Optimize Python Scripts?

What are some good ways to optimize python scripts performance wise?

Have smaller loops, Do less calculations, use less pulse mode.

only run what you need, when you need it.

store variables so you dont need to refind them, eg, game objects, scenes, textures, etc. classes are a good way to store lots of references in an orderly fashion.

i dont recommend setting pulse mode skips to anything but 0. running a heavy script every 5 frames will only make the game stutter obnoxiously.

§1: No code is faster than any code

This belongs to Python code as well as native code.

The first place to check are the sensor bricks. Try to avoid to trigger python controllers when there is nothing to do -> check the sensor settings. [True level triggering] is a typically issue.

This is not always possible and depends on the situation. These checks might eat more processing time than they save.

Exit Python code as soon as you know there will be no effect. E.g. when you want AND behavior you can exit right after the first sensor that has no positive evaluation state. Functions can help quite a lot as you can exit them via return statement. To avoid hard-to-read code I suggest to use module mode rather than script mode when using functions.

Create variables when you need them. There is no need to grab the scene when you do not use it in your code or just under specific conditions (Hint: move it at a place right before using it). Remark: Sometimes other aspects (readability, avoidance of code replication) can override this recommendation.

Code inside a loop should be as fast as possible -> no code is always faster ;). As more iterations the loop has as longer the processing will take. This quickly stacks up!

Dictionary access is faster than list search (a loop thing again).

Caching data is faster than retrieving it everytime again. But the cached data might by dirty. Ensure it is up-to-date and that keeping it up-to-date does not eat the saved processing time.

Always consider timing. You describe processing at a single frame. A frame has limited time to complete (not just your code). A single long lasting frame might be acceptable, many long lasting frames are not.

store variables so you dont need to refind them, eg, game objects, scenes, textures, etc. classes are a good way to store lots of references in an orderly fashion.

So you mean like, have a script (or class, like you said) with all the scenes, objects, textures, and stuff defined, then reference that information form other scripts?

i dont recommend setting pulse mode skips to anything but 0. running a heavy script every 5 frames will only make the game stutter obnoxiously.

Shouldn’t setting it to 0 make it run on every frame, and setting it to 5 make it run every 5 frames? Wouldn’t setting it to 5 be easier on the game because it would only have to run the script 12 times a second (assuming the game was running at 60fps) as opposed to 60 times a second?

Caching data is faster than retrieving it everytime again. But the cached data might by dirty. Ensure it is up-to-date and that keeping it up-to-date does not eat the saved processing time.

How do I cache data? Or is that the same thing Daedalus_MDW was talking about?

It’s effectively the same thing.

The basic principle is this; the less code you run, the faster your game will run.

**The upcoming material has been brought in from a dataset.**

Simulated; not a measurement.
{"formula": "HfMn2", "space_group": "P6_3/mmc", "property": "relaxed structure and ground state", "method": {"name": "r²SCAN+D4", "program": "dft", "in_general": "The crystal is relaxed with density functional theory in a plane-wave PAW code, using r²SCAN+D4, with spin. That is r²SCAN, a meta-GGA functional, with the D4 correction for dispersion forces. DFT starts from a learned potential's guess (PET-MAD or PET-OMat) where that lies near the starting structure, and from the starting structure too where the guess goes far. A few collinear magnetic orders are tried wherever a moment survives, and the relaxation keeps the starting symmetry unless such an order lowers it. All this is at 0 K, for perfectly ordered crystals, without zero-point energy, spin–orbit coupling or a Hubbard U. D4 adds an attraction between pairs of atoms, whose strength goes by their elements, their numbers of neighbours and their estimated charges, and a term for triples. For many elements the pairs' strength can change abruptly with the number of neighbours, which put steps of up to 40 meV per atom in the energies of their measured crystals as we scaled the cells. Such steps turned up with Be, Na, Mg, K, Ca, Cr, Mn, Fe, Co, Ni, Rb, Sr, Tc, Ru, Pd, In, Sn, Cs, Ba, Eu, Re, Os, Tl and Pb, though seldom with some of them. Smaller ones, of up to about 7 meV per atom, also turned up with some of the other elements, most often Mo and W.", "caveats": ["In our tests, without D4, r²SCAN made most magnetic metals' net moments too large, a few by over half. A weak moment can be several times too large, and even a large one may not be real."]}, "notes": ["In our tests, without D4, r²SCAN made most magnetic metals' net moments too large, a few by over half. A weak moment can be several times too large, and even a large one may not be real.", "The dispersion term of r²SCAN+D4 can change abruptly with an atom's number of neighbours. As we scaled measured crystals' cells, this put steps of up to 36 meV per atom in the energies of some with Mn. We didn't check this crystal or its elements' references for such a step. One could make its cell and energy wrong."], "caution": "Some of these results are doubtful; see the notes after them.", "values": {"volume_Å3_per_atom": 15.71, "density_g_per_cm3": 10.16, "formation_energy_eV_per_atom": -0.193, "band_gap_eV": 0.0, "magnetic_order": "antiferromagnetic", "net_spin_moment_μB_per_formula_unit": 0.0, "largest_atomic_spin_moment_μB": 3.15}, "structure": {"cell": {"a": 5.14, "c": 8.238}, "sites": [["Hf", "4f", "1/3", "2/3", 0.068], ["Mn", "2a", 0, 0, 0], ["Mn", "6h", 0.829, 0.658, 0.25]], "relaxed_in": "r²SCAN+D4", "starting_structure": "a measured one from the Crystallography Open Database", "before_relaxation": {"space_group": "P6_3/mmc", "cell": {"a": 4.995, "c": 8.213}, "sites": [["Hf", "4f", "1/3", "2/3", 0.063], ["Mn", "2a", 0, 0, 0], ["Mn", "6h", 0.833, 0.666, 0.25]]}}, "measured": ["Measured at an unlisted temperature: a = 4.995 Å and c = 8.213 Å (Wernick and Haszko, Journal of Physics and Chemistry of Solids 18, 207, 1961; COD 1523075). The relaxed volume is 6.2% larger. In the measured cell, the relaxed fractional coordinates put every atom within 0.05 Å of its measured place."], "notes_on_the_results": {"notes": ["Relaxed HfMn₂: space group P6_3/mmc, 12 atoms in the primitive cell, 15.71 Å³ per atom, 10.16 g/cm³", "Neighbours: Hf has 12 Mn (6 at 2.98, 3 at 2.99 and 3 at 3.02 Å) and 4 Hf (1 at 3.00 and 3 at 3.17 Å). Mn1 has 6 Mn at 2.56 Å and 6 Hf at 3.02 Å [icosahedron]. Mn2 has 6 Mn (2 at 2.50, 2 at 2.56 and 2 at 2.64 Å) and 6 Hf (4 at 2.98 and 2 at 2.99 Å) [icosahedron].", "Formation energy: −0.193 eV per atom, from hcp Hf (space group P6_3/mmc) and antiferromagnetic δ-Mn (space group Im-3m, not its usual form).", "Magnetism: antiferromagnetic, with no net moment. Spins are opposed in 2/3 of the Mn2–Mn2 pairs at 2.50 Å and in all of the Mn1–Mn2 pairs at 2.56 Å. The moments within atomic spheres, whose radii are about 0.4 of each atom's shortest bond and so grow with it, are Hf ±0.22; Mn1 ±3.15; Mn2 ±3.06 and ±2.95 μB.", "This is the lowest state found from 38 collinear starts. On one structure close to the final one, rougher runs with fewer k-points give the states these energies in meV per Mn, by the share of pairs that are opposed: this order (2/3 of Mn2–Mn2 at 2.50 Å and all of Mn1–Mn2 at 2.56 Å), −215; none of Mn2–Mn2 at 2.50 Å and all of Mn1–Mn2 at 2.56 Å, −152; 2/3 of Mn2–Mn2 at 2.50 Å and half of Mn1–Mn2 at 2.56 Å, −135; parallel on Mn1 and Mn2 with Hf opposed, 0. With each relaxed and with the full k-points, this state lies 203 meV per Mn below the state whose large Mn spins are parallel. The list leaves out further states, from −27 up.", "By our own fit to the orders' energies, the couplings compete. So a non-collinear order, which this search leaves out, may be lower.", "This order strains the crystal by up to 1.3% and shifts atoms by up to 0.06 Å, which is averaged out in the structure above.", "Band gap (r²SCAN+D4): none, so it is a metal. The density of states at the Fermi level, averaged over about 0.1 eV, is 0.49 per eV per atom."], "on_the_method": {"caveats": ["By our own fit to the orders' energies, the couplings compete. So a non-collinear order, which this search leaves out, may be lower."]}}, "run_times": {"this_calculation": ["r²SCAN+D4 single point, 8 runs (12 atoms, spin-polarised): from 23 s (75 k-points) to 4.7 min (245 k-points, light settings) on 4 vCPUs, summing to 12 min.", "r²SCAN+D4 single point (24 atoms, 160 k-points, spin-polarised, light settings): 7.2 min on 32 vCPUs (AMD EPYC).", "r²SCAN+D4 relaxation, 9 runs (spin-polarised): from 12 s (12 atoms, 245 k-points, 6 steps) to 2.2 min (12 atoms, 320 k-points, 8 steps) on 16 vCPUs, summing to 7.0 min.", "r²SCAN+D4 single point, 19 runs (12 atoms, light settings): from 10 s (245 k-points) to 2.2 min (196 k-points, spin-polarised) on 4 vCPUs, summing to 11 min.", "r²SCAN+D4 single point, 18 runs (spin-polarised): from 10 s (12 atoms, 245 k-points, light settings) to 65 s (24 atoms, 160 k-points, light settings) on 16 vCPUs, summing to 8.8 min.", "r²SCAN+D4 single point with band energies (24 atoms, 224 k-points, bands at 135 k-points, spin-polarised): 78 s on 16 vCPUs (AMD EPYC).", "Together these used 9.9 vCPU-hours."]}}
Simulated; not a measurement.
{"formula": "Fe3Ni2Rh", "space_group": "Cmmm", "property": "electric field gradients and quadrupole couplings", "method": {"name": "r²SCAN", "program": "our DFT code", "known_error": "In our tests on 74 crystals, none a known magnet or with a U, 83 quadrupole couplings lay typically 10% from the measured ones, but small ones can be far off, and in four salts with nearly degenerate d orbitals Fe's Mössbauer splittings were mostly 1.6 to 3 times too large."}, "notes": ["The gradients are for atoms at rest. Vzz is the tensor's principal value of largest size. A coupling is the size of eQVzz/h, for the isotope's tabulated quadrupole moment Q (Stone, IAEA, INDC(NDS)-0833, 2021). A site's number counts its element's sites in the structure's order.", "The gradients are those of the magnetic state, whose order, uneven filling of the orbitals or slight distortion can give a site a gradient or an asymmetry that the structure's symmetry forbids. Where it makes a site's atoms differ, the largest is given. An NQR line leaves out the hyperfine field of that order, which would split it.", "The remaining notes are on the crystal's structure and ground state.", "r²SCAN puts the magnetic metals Cr, Fe and Co too low in energy beside many of their compounds, so one that has been made can seem unstable, most of all where that element is among its competing phases.", "r²SCAN can give a metal moments that are too large, or that the real one lacks, and can choose the wrong order."], "caution": "Some of these results are doubtful; see the notes after them.", "structure": {"cell": {"a": 3.693, "b": 11.04, "c": 7.021}, "sites": [["Fe", "4k", 0, 0, 0.2411], ["Fe", "8n", 0, 0.3353, 0.2414], ["Ni", "2b", 0.5, 0, 0], ["Ni", "2c", 0.5, 0, 0.5], ["Ni", "4i", 0, 0.1671, 0], ["Rh", "4j", 0, 0.1616, 0.5]], "relaxed_in": "r²SCAN", "starting_structure": "a calculated one from the Alexandria database"}, "values": {"sites": {"Fe1": {"Vzz_1e21_V_per_m2": -2.29, "asymmetry": 0.95}, "Fe2": {"Vzz_1e21_V_per_m2": 1.85, "asymmetry": 0.65}, "Ni1": {"Vzz_1e21_V_per_m2": -1.68, "asymmetry": 0.15, "Vzz_axis": "along c", "isotope": "61Ni", "quadrupole_coupling_size_MHz": 6.59, "highest_NQR_line_MHz": 3.31}, "Ni2": {"Vzz_1e21_V_per_m2": 2.16, "asymmetry": 0.03, "Vzz_axis": "along c", "isotope": "61Ni", "quadrupole_coupling_size_MHz": 8.48, "highest_NQR_line_MHz": 4.24}, "Ni3": {"Vzz_1e21_V_per_m2": -2.26, "asymmetry": 0.05, "Vzz_axis": "along c", "isotope": "61Ni", "quadrupole_coupling_size_MHz": 8.83, "highest_NQR_line_MHz": 4.42}, "Rh": {"Vzz_1e21_V_per_m2": 1.67, "asymmetry": 0.02}}}, "ground_state": {"method": "r²SCAN", "program": "our DFT code", "energy_above_hull_meV_per_atom": 74, "magnetic_order": "ferromagnetic"}, "notes_on_the_results": {"notes": ["By Löwdin's projections, Ni1's d orbitals hold 8.80 electrons, and dxy + dx²−y² − (dxz + dyz)/2 − dz² is −0.04, with z along the axis of Vzz; Ni2's d orbitals hold 8.81 electrons, and dxy + dx²−y² − (dxz + dyz)/2 − dz² is −0.02, with z along the axis of Vzz; Ni3's d orbitals hold 8.80 electrons, and dxy + dx²−y² − (dxz + dyz)/2 − dz² is −0.07, with z along the axis of Vzz. These counts move charge from anions to cations, so they compare only between sites with like neighbours, and to about 0.03 electron. A positive imbalance makes Vzz more positive, but uneven p orbitals, which aren't counted, often outweigh it.", "The gradient at Ni1, Ni2 and Ni3 is less sure than the known error says. In our repeats of gradients over 0.3 × 10²¹ V/m² that passed our other checks, our DFT code's and VASP's sizes differed by over a quarter at 17 of 48 sites of Ni and 12 of 44 of Ir, against 4% of all others.", "At Fe1, Fe2 and Rh, a coarser mesh of k-points may change the gradient by up to a quarter, or by 0.04 × 10²¹ V/m² where it is small.", "Where the asymmetry is near 1, Vzz's sign and axis say little."]}, "run_times": {"this_property": ["Our DFT code, r²SCAN single point with electric field gradients, 2 runs (12 atoms, spin-polarised): 36 s (600 k-points) and 90 s (1,344 k-points) on 16 vCPUs (AMD EPYC).", "Our DFT code, r²SCAN single point (12 atoms, 600 k-points, spin-polarised): 52 s on 16 vCPUs (AMD EPYC).", "Together these used 47 vCPU-minutes."]}}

This might be meaningless in terms of performance - most small scripts won’t be significant.

There is also a general concept of performance - you’ll see O(n) notation.

Nested loops are slow because generally you’re doing an O(n^2) operation (not always, more like an O(m*n)), which given that speed ~ the number of operations you perform, it’s quadratically slower.

I have a script, (state machine) that runs


If "ActStrip" in own:
    Function = Dictionary[own['ActStrip'][0][0]]
    Function(own['ActStrip'][0][1])
    

This is a non branching state machine,
Where each entry in the action strip is

[“FunctionKey”, [dataForFunction]]

But does the dictionary building cost each frame cost much?

Would it be more effective to only build the dictionary 1 time and save it as a prop?

And second question, How does one profile a function?

“just because you can, doesnt mean you should!”

this seems to be a major issue nowadays. we have big computers with lots of processing power, and optimizing simply isnt as necessary. so programmers dont care to make things run faster. if you’ve ever been to an app store, you will lots of comments regarding apps wasting battery.

i like to treat every ms of time as if its my last.

BPR, store your dictionary in the logic module so you dont have to rebuild it. yes, the performance gain may be insignificant, but its the thought that counts. learn to make things as fast as possible from the start.

## Core.py, all scripts should import this to build variables ##

from bge import logic

logic.gameDict = {}  # create a new dictionary to hold data, like the globalDict, but doesnt get saved

logic.gameDict["Variable"] = expensiveFunction()

@BPR, I don’t know what you are talking about. I haven’t done anything with dictionaries yet, I’m still kinda new to python, maybe I should learn a bit more then ask this question again later.

@Daedalus_MDW, were you talking to me?

“just because you can, doesnt mean you should!”

I asked you:
Shouldn’t setting it to 0 make it run on every frame, and setting it to 5 make it run every 5 frames? Wouldn’t setting it to 5 be easier on the game because it would only have to run the script 12 times a second (assuming the game was running at 60fps) as opposed to 60 times a second?

Wouldn’t making the script run 12 times a second be faster than 60 times a second? Or am I wrong on how this works?

Running complex script less often = better frame rate.
I usually use a delay of about 1 (30 times per second) or 2 (20 times per second).

Running module mode works faster than standard script as well.
Lastly if you don’t want your script to activate until 1 event happens, it is a better idea to use a (property) sensor to activate the script instead of constantly checking a property.

Dictionaries have O(1) retrieve time, so its much faster than trying to loop through a list and find an item (if you don’t know the index).

Imagine you have an elevator which travels up and down a building. You stop at every floor to see if anyone wants to get on and off.

This is how most beginner’s python script works.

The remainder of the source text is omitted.